TASK BRIEF ▸ With the material below, print exactly the lines between the line holding "B 1.729 10.322 11.284" and the line holding "As 0 14.622 12.307", inclusive. Add nothing else.

RECORD EXCERPTS ▸
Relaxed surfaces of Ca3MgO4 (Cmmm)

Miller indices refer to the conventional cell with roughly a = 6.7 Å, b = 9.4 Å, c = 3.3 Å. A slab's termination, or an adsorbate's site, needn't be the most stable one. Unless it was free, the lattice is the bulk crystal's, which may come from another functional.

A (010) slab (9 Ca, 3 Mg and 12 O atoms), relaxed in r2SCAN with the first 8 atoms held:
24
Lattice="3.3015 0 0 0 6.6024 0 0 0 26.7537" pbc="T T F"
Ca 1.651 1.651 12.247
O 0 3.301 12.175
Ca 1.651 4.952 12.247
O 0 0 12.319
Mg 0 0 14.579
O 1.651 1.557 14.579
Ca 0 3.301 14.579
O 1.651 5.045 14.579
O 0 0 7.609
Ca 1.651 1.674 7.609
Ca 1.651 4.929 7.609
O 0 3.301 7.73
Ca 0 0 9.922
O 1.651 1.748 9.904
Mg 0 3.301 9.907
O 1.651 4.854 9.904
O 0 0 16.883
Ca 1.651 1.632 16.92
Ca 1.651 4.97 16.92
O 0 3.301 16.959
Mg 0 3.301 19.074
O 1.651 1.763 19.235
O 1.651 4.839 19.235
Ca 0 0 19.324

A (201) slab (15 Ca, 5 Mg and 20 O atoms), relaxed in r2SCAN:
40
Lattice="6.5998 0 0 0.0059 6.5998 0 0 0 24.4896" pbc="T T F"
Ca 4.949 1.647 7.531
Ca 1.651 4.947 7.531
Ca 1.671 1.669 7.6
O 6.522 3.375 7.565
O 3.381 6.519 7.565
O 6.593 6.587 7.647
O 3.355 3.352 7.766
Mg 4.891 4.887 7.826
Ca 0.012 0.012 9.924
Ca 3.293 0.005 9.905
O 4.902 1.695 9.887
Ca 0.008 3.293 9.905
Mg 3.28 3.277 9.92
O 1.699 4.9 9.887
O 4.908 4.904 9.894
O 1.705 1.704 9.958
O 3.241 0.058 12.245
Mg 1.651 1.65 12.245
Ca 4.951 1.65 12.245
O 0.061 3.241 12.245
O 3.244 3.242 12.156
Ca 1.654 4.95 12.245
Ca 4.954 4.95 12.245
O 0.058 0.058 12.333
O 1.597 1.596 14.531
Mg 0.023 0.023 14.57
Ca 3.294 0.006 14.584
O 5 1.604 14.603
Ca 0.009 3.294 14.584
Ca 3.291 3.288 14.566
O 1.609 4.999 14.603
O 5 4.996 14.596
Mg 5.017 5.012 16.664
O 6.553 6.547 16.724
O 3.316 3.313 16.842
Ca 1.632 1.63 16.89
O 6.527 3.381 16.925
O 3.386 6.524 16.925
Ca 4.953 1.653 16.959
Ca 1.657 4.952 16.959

...

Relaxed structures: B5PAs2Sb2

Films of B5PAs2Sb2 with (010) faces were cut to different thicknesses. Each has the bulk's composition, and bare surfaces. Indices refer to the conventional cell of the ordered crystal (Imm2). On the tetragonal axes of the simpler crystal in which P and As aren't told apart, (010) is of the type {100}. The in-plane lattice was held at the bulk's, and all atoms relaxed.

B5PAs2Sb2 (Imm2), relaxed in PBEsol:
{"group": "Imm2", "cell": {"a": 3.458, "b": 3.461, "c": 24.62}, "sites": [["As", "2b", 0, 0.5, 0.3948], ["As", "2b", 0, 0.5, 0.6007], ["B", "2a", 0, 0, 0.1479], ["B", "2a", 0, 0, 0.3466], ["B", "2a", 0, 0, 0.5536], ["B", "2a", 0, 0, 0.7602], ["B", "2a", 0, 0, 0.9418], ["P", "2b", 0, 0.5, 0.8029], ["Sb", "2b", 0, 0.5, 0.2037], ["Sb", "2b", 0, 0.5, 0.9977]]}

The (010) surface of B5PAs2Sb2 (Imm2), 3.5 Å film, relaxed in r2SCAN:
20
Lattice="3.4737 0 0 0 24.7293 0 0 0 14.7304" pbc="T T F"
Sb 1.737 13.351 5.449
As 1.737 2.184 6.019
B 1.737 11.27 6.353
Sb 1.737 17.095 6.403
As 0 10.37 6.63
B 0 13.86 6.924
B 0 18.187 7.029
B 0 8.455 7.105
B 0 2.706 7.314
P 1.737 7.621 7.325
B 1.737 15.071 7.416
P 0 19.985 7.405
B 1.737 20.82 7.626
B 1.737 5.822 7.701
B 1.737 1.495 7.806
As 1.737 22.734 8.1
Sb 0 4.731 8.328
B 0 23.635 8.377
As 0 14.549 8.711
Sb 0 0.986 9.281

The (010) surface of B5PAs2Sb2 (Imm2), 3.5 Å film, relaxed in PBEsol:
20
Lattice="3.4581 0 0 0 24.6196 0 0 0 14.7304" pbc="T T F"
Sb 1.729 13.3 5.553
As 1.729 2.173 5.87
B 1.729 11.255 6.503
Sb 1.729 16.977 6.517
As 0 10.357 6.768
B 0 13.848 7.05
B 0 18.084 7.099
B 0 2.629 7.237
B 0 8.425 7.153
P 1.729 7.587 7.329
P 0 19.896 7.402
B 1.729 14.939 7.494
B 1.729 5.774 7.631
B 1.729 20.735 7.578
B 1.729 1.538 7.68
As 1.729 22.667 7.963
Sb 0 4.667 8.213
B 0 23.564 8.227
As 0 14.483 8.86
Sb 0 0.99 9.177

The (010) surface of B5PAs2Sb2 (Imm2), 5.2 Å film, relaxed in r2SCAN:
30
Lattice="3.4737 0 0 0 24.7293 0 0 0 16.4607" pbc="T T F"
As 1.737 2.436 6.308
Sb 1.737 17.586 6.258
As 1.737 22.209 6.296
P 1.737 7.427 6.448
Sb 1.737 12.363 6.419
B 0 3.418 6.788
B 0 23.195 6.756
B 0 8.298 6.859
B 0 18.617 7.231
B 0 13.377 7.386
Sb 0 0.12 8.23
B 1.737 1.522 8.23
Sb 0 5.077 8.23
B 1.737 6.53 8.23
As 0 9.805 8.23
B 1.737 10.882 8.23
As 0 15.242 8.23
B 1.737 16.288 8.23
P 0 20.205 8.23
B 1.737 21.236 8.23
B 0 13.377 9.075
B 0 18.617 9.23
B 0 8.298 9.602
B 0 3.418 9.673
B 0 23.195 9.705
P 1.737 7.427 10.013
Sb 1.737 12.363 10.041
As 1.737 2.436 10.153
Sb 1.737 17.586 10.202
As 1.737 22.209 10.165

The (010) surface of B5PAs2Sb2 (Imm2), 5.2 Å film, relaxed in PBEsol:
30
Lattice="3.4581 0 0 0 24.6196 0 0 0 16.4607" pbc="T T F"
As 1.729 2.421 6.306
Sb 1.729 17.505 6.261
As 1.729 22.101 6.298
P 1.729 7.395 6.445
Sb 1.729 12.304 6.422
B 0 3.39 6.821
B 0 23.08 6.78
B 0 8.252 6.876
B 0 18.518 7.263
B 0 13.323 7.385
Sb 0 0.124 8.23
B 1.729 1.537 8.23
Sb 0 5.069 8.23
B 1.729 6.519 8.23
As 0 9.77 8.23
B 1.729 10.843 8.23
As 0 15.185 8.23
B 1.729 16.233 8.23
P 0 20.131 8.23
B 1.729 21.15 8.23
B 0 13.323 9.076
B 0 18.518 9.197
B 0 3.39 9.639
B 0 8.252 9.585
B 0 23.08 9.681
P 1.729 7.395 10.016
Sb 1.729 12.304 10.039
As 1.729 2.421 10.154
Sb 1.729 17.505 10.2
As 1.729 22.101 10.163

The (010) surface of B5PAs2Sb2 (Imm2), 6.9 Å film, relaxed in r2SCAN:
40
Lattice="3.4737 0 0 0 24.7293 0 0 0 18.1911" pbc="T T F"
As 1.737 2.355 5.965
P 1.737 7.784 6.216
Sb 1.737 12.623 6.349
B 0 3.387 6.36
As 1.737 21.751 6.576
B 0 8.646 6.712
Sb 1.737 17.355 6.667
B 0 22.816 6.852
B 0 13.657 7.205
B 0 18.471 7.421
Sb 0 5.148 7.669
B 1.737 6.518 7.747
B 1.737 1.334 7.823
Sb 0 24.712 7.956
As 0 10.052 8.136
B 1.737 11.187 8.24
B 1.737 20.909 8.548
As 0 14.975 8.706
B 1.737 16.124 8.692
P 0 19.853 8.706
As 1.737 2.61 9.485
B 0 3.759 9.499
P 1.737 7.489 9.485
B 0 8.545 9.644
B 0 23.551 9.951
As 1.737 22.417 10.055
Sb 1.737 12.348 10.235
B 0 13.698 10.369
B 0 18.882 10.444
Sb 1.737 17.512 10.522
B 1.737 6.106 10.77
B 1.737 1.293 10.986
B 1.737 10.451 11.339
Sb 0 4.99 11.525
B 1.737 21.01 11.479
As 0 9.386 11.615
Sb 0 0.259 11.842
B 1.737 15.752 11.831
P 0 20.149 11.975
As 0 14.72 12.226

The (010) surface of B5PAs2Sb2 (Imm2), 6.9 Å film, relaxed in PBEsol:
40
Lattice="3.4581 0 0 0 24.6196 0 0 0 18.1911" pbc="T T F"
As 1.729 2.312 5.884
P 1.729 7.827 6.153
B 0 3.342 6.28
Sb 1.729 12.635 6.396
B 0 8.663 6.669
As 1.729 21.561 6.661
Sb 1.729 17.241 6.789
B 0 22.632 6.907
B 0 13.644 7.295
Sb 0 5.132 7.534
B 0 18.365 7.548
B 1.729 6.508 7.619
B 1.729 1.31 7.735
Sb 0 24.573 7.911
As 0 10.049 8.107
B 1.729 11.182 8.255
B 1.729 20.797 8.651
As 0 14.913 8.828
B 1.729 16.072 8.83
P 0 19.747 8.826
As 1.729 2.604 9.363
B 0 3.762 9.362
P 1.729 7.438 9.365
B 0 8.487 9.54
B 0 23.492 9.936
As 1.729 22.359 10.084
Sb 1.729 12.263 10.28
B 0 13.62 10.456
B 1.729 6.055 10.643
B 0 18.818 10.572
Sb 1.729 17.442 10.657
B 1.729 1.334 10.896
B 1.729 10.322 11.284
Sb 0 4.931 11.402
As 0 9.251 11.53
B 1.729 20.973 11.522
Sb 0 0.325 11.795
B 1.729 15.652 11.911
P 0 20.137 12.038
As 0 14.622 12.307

...

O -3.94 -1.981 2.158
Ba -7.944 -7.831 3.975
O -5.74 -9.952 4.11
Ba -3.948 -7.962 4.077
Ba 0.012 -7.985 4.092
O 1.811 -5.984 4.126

RESPONSE BELOW ▸
B 1.729 10.322 11.284
Sb 0 4.931 11.402
As 0 9.251 11.53
B 1.729 20.973 11.522
Sb 0 0.325 11.795
B 1.729 15.652 11.911
P 0 20.137 12.038
As 0 14.622 12.307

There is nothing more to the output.